1. The algorithms in the paper are confusing and seems to incorporate typos. For instance line 16-18 of algorithm 1 does not make any change to the optimization steps, and the scaling of $K$ in line 6-7 seems to be inconsistent to the text illustrations. The same is observed for algorithm 2. I don't know whether the following items stem from this confusion.

2. The current PMA modification of Adam implicitly alters the effective learning rate and decay hyperparameter of the original Adam algorithm: the previous momentum $m_{t-1}$ in 6 is counted multiple times in subsequent momentums in the period, so the same batch is added multiple times to the parameters, resulting in a larger effective learning rate and a different momentum decaying parameter beta. However in the experiments all the Adam and Adam-PMA uses the same literal learning rate and beta. Thus it is inconclusive whether the performance boost is due to the change in hyperparameters. The authors should show more experiments with different learning rates or should pick the optimal learning rate for Adam for start.

3. The hyperparameters in PMA (for instance Algorithm 1) seems not to be chosen optimally. For instance, the Debias step (12-13) uses a wrong constant for bias. Furthermore the learning rate in 9 is not optimally balancing the gradient variances: different $m_t$ in the same period actually have different variances due to the inhomogeneous batch sizes, and therefore different learning rates should be used. Furthermore the rational of dividing gradient by $K$, rescaling momentum, etc. does not follow from a clear rationale.

The sensitivity of the algorithm performance w.r.t $K$ may be a result of these suboptimal choices.

4. The learning rate schedule in Figure 2 is not clear from text, as well as the meaning of the "actual learning rate" on line 273.

5. The theoretical analysis has limited implication. It can only show that Adam-PMA has a performance not too worse than Adam when $K$ is small, but cannot show any of its advantages in terms of noise reduction or additional updates. From a theoretical perspective, PMA should boost performance especially for large $K$ as the original GA uses too many steps in accumulation, yet this is not observed in the current analysis.

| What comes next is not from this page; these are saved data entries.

Ru 6.489 4.803 8.137
Ru -2.986 7.155 8.127
Ru -0.274 7.154 8.128
Ru 2.44 2.438 8.155
Ru 5.135 2.437 8.173
Ru 3.783 4.799 8.179
Ru 5.126 7.148 8.157
Ru 2.443 7.153 8.188
Ru -4.346 9.494 8.18
Ru -1.617 9.488 8.166
Ru 1.086 9.485 8.166
Ru 3.787 9.494 8.193
Ru -1.793 3.367 10.063
Ru 3.807 3.161 10.209
Ru 6.498 3.202 10.239
Ru 1.272 3.412 10.166
Ru 5.156 5.492 10.218
Ru -2.959 5.6 10.178
Ru -0.273 5.697 10.185
Ru -4.399 7.889 10.218
Ru -1.71 7.965 10.202
Ru 1.022 7.953 10.247
Ru -3.085 10.274 10.242
Ru 2.461 5.619 10.296
Ru 3.777 7.906 10.284
Ru -5.717 10.237 10.317
Ru -0.35 10.262 10.341
Ru 2.413 10.289 10.283
C -0.299 2.74 11.052
N 4.23 1.877 12.028
N 2.947 6.909 12
N 0.855 9.097 11.984
N -7.022 9.79 12.001
N 7.124 2.623 12.07
N 2.041 4.036 12.054
N 5.017 4.826 12.107
N 0.021 6.115 12.126
N -4.907 7.668 12.131
N -1.994 8.323 12.14
N -4.025 10.455 12.108
N -0.756 3.265 12.201
N -2.877 5.457 12.155
Ta 2.545 2.373 13.25
Ta 5.442 3.095 13.243
Ta 1.284 7.408 13.226
Ta -6.633 8.118 13.246
Ta 2.12 10.286 13.241
Ta -2.477 3.784 13.309
Ta 3.337 5.243 13.253
Ta -4.548 5.966 13.255
Ta -1.615 6.658 13.26
Ta -3.68 8.833 13.289
Ta -0.776 9.581 13.254
Ta -5.762 10.932 13.321
Ta 0.462 4.528 13.352
N -3.725 2.608 14.734
N 5.005 4.779 14.742
N 2.927 6.936 14.719
N 0.865 9.103 14.713
N -7.044 9.8 14.73
N -1.217 11.268 14.732
N -0.809 3.308 14.774
N 2.111 4.046 14.755
N -2.894 5.485 14.758
N 0.028 6.218 14.758
N -4.974 7.655 14.755
N -2.038 8.379 14.758
N -4.123 10.528 14.763
Ta 5.421 3.101 16.14
Ta -2.481 3.812 16.149
Ta 3.341 5.26 16.142
Ta -4.565 5.982 16.14
Ta -1.643 6.703 16.144
Ta 1.265 7.425 16.137
Ta -6.643 8.136 16.141
Ta -0.809 9.59 16.141
Ta 2.097 10.302 16.139
Ta 2.518 2.377 16.157
Ta 0.434 4.533 16.166
Ta -3.72 8.861 16.157
Ta -5.804 11.016 16.162
N -3.739 2.619 17.541
N -0.822 3.326 17.547
N 4.984 4.793 17.536
N -2.903 5.508 17.524
N 0.015 6.234 17.544
N -4.988 7.672 17.542
N -2.052 8.402 17.54
N 2.087 4.057 17.569
N 2.91 6.951 17.558
N 0.847 9.12 17.557
N -7.063 9.82 17.561
N -4.136 10.551 17.57
N -1.24 11.284 17.562

A periodic cell (CN52Ru96Ta39), relaxed in r2SCAN with the first 42 atoms held:
188
Lattice="10.8172 0 0 -5.4086 9.368 0 -5.4086 3.1227 22.3276" pbc="T T T"
Ta 5.382 3.135 19.034
Ta -2.513 3.827 19.01
Ta 0.411 4.533 19.034
Ta 3.305 5.283 19.022
Ta -4.585 6.02 19.01
Ta -1.65 6.718 19.01
Ta 1.244 7.453 19.029
Ta -6.669 8.159 19.029
Ta -3.723 8.896 19.034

I would like to see more discussions on the relationship of this two-loop averaging mechanism, with traditional variance reduction algorithms. e.g., how did your algorithm reduces the variance, and how is it different with the variance reduction in SVRG?

The authors did not compare the variance of the EMA, with the variance of their proposed small step averaging iterates, making the claim of variance reduction confusing.

I think this paper is in general a good paper, however its relationship with previous algorithm are not thoroughly discussed. For example, I would like to see a comparison of the inner-loop updates with the Polyak–Ruppert Averaging.